Another possibility is for brands to hire smaller creators for in-house content, Ferraro said. “Middle-class” creators who might not be doing as well financially as they want to be could find opportunities offering their expertise to brands looking to build their audiences.
Consumers will pay you for your content too.
With the advent of in-app “tipping” features on social platforms, creators have another way to make money: Their fans can pay them directly without going through a third-party platform, such as Patreon or Buy Me A Coffee.
On TikTok, users can purchase coins to spend on virtual gifts for livestreamers on the platform that can then be converted into earnings. The most popular form of spending is a $19.99 bundle of coins that makes up a quarter of the app’s in-app purchase revenue (TikTok takes 50% of the payout).
Lexi Sydow, head of insights at data.ai, said this is a compelling trend because they represent one-off micro-transactions given in the moment for specific creators that consumers enjoy.
“There’s not necessarily a subscription tied to it,” Sydow said. “You’re saying, ‘Kudos. I like this. I want more of it.’ And I think that that’s powerful for this space because I really do believe we’re in the early days of the growth rates.”
In 2023, TikTok became the first non-game app to generate $10 billion in consumer spending, according to data.ai. This bodes well for social media spending overall, which is only projected to grow.
Other platforms such as Instagram and YouTube have also jumped on the bandwagon to introduce tipping features.
Authenticity will rule…
Eric Wei, co-founder of Karat, a startup that helps creators with their finances and credit, describes the current era of social media content as “sensationalist” — and predicts a trend toward authenticity in 2024.
Just take a look at the top subscribed YouTube channel by an individual, MrBeast, whose recent videos include “I Rescued 100 Abandoned Dogs!” and “$1 vs $100,000,000 Car!”
Although MrBeast will continue to be popular, Wei predicts a movement of creators toward more unedited content. They include fitness YouTuber Sam Sulek, who has 2.75 million subscribers.
“Everyone’s focusing on Sam, why? The guy doesn’t edit,” Wei said. “It’s just him working out at the gym for over an hour.”

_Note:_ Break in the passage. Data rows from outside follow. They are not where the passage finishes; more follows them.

We ran PBEsol on RbSr2Ca3 [P4/mmm] and found that its C33 is 16.43 GPa, its C44 is 9.04 GPa, its c-axis Drude plasma frequency is 2.060 eV, its direction-averaged ρλ is 29.16 10⁻¹⁶ Ω m², its ρλ figure of merit for c-axis transport is 35.08 10⁻¹⁶ Ω m² and its Poisson's ratio (Hill) is 0.266.
When TiHfSb [I4/mmm] is calculated with PBEsol, the C33 is 219.6 GPa, the C44 is 17.45 GPa, the Poisson's ratio (Hill) is 0.378, the longitudinal wave velocity of the polycrystalline aggregate is 4.004 km/s, the transverse sound velocity vt of the polycrystalline aggregate is 1.771 km/s and the Debye temperature from elastic constants is 218.8 K.
When ordered Mg1.5Zn0.5GeO4 [P-3m1] is calculated with PBEsol, the C33 is 325.0 GPa, the C44 is 53.55 GPa, the Poisson's ratio (Hill) is 0.329, the longitudinal wave velocity of the polycrystalline aggregate is 6.395 km/s, the transverse sound velocity vt of the polycrystalline aggregate is 3.225 km/s and the Debye temperature from elastic constants is 483.8 K.
We ran SOGGA11 on Na2RhO2F [P-3m1] and found that its C33 is 138.3 GPa, its C44 is 42.02 GPa, its Poisson's ratio (Hill) is 0.244, its longitudinal wave velocity of the polycrystalline aggregate is 5.880 km/s, its transverse sound velocity vt of the polycrystalline aggregate is 3.423 km/s and its Debye temperature from elastic constants is 491.9 K.
We ran rVV10 on Zr3Se4Te2 [P-3m1] and found that its C33 is 42.40 GPa, its C44 is 11.34 GPa and its Poisson's ratio (Hill) is 0.247.
When TiWSSe3 [P3m1] is calculated with GFN1-xTB (tight binding) (remark: doubtful: it relaxed to a cell whose proportions differ from the given one's by over 8%), the C33 is 89.11 GPa, the C44 is 18.67 GPa and the Poisson's ratio (Hill) is 0.261.
When AgF2H [P63/mmc] is calculated with PBEsol, the C33 is 70.47 GPa, the C44 is 3.29 GPa, the Poisson's ratio (Hill) is 0.473 and the longitudinal wave velocity of the polycrystalline aggregate is 3.349 km/s.
We ran PBEsol on TaPd2P2 [P-3m1] and found that its C33 is 233.7 GPa, its C44 is 57.46 GPa, its polarization-averaged intraband plasma energy is 5.141 eV, its unscreened plasma energy in the basal plane is 4.947 eV, its c-axis Drude plasma frequency is 5.508 eV and its direction-averaged ρλ is 11.28 10⁻¹⁶ Ω m².
When ordered Ba0.5Sr0.5F2 [P4/mmm] is calculated with PBEsol, the C33 is 113.4 GPa, the C44 is 28.23 GPa, the Poisson's ratio (Hill) is 0.309, the longitudinal wave velocity of the polycrystalline aggregate is 4.747 km/s, the transverse sound velocity vt of the polycrystalline aggregate is 2.498 km/s and the Debye temperature from elastic constants is 319.9 K.
When Ta2V3Ni [R-3m] is calculated with PBEsol, the C33 is 391.6 GPa, the C44 is 89.46 GPa, the polarization-averaged intraband plasma energy is 3.696 eV, the unscreened plasma energy in the basal plane is 3.743 eV, the c-axis Drude plasma frequency is 3.601 eV and the direction-averaged ρλ is 10.18 10⁻¹⁶ Ω m².
We ran r2SCAN on TaNiCo [P63/mmc] and found that its C33 is 434.8 GPa, its C44 is 36.41 GPa, its Poisson's ratio (Hill) is 0.392, its longitudinal wave velocity of the polycrystalline aggregate is 4.948 km/s, its transverse sound velocity vt of the polycrystalline aggregate is 2.086 km/s and its Debye temperature from elastic constants is 301.1 K.
When NaAg2TlCl6 [R3] is calculated with PBEsol, the C33 is 39.38 GPa, the C44 is 6.52 GPa, the Poisson's ratio (Hill) is 0.408, the longitudinal wave velocity of the polycrystalline aggregate is 3.094 km/s, the transverse sound velocity vt of the polycrystalline aggregate is 1.217 km/s and the Debye temperature from elastic constants is 141.8 K.
We ran PBEsol on Mg2NiAu3 [R-3m] and found that its C33 is 175.2 GPa, its C44 is 27.56 GPa, its Poisson's ratio (Hill) is 0.362, its longitudinal wave velocity of the polycrystalline aggregate is 3.896 km/s, its transverse sound velocity vt of the polycrystalline aggregate is 1.810 km/s and its Debye temperature from elastic constants is 235.1 K.
When Al2SbBi [I-42d] is calculated with r2SCAN, the C33 is 77.14 GPa, the C44 is 37.56 GPa, the Poisson's ratio (Hill) is 0.255, the longitudinal wave velocity of the polycrystalline aggregate is 4.148 km/s, the transverse sound velocity vt of the polycrystalline aggregate is 2.379 km/s and the Debye temperature from elastic constants is 251.0 K.
When Ca3BPO3 [P63/mmc] is calculated with PBEsol, the C33 is 101.9 GPa, the C44 is 36.13 GPa, the Poisson's ratio (Hill) is 0.228, the longitudinal wave velocity of the polycrystalline aggregate is 6.985 km/s, the transverse sound velocity vt of the polycrystalline aggregate is 4.145 km/s and the Debye temperature from elastic constants is 541.3 K.
When CaIr2SiSn [I4mm] is calculated with PBEsol, the C33 is 174.8 GPa, the C44 is 58.46 GPa, the Poisson's ratio (Hill) is 0.272, the longitudinal wave velocity of the polycrystalline aggregate is 4.578 km/s, the transverse sound velocity vt of the polycrystalline aggregate is 2.560 km/s and the Debye temperature from elastic constants is 319.6 K.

Youshaei, who also has a YouTube channel, said he sees the rise of this kind of content counteracting the “hyper-edited” videos that have taken over YouTube in recent years.
… But the rise of fake influencers is coming.
Lil Miquela, self-described as a “19-year-old Robot living in LA,” is one of the first virtual influencers. She charges up to hundreds of thousands of dollars for a deal and has worked with brands such as Burberry, Prada and Givenchy, the Financial Times reported recently.
She posts photos of herself vacationing in Europe, dyeing her hair at the salon and eating at taquerias. Does it matter that she’s not real? She has 2.6 million followers.
Human influencers may soon have to worry about competition from such AI-generated avatars.
Digital avatars that amass followers is not a new idea. Consider Japanese Vocaloid Hatsune Miku and K/DA, a virtual K-pop girl group featuring League of Legends characters.
And Wei points to Iron Mouse, one of the most subscribed female creators on Twitch who uses a virtual avatar and is known as a VTuber.
“It’s already a billion dollar industry,” he said.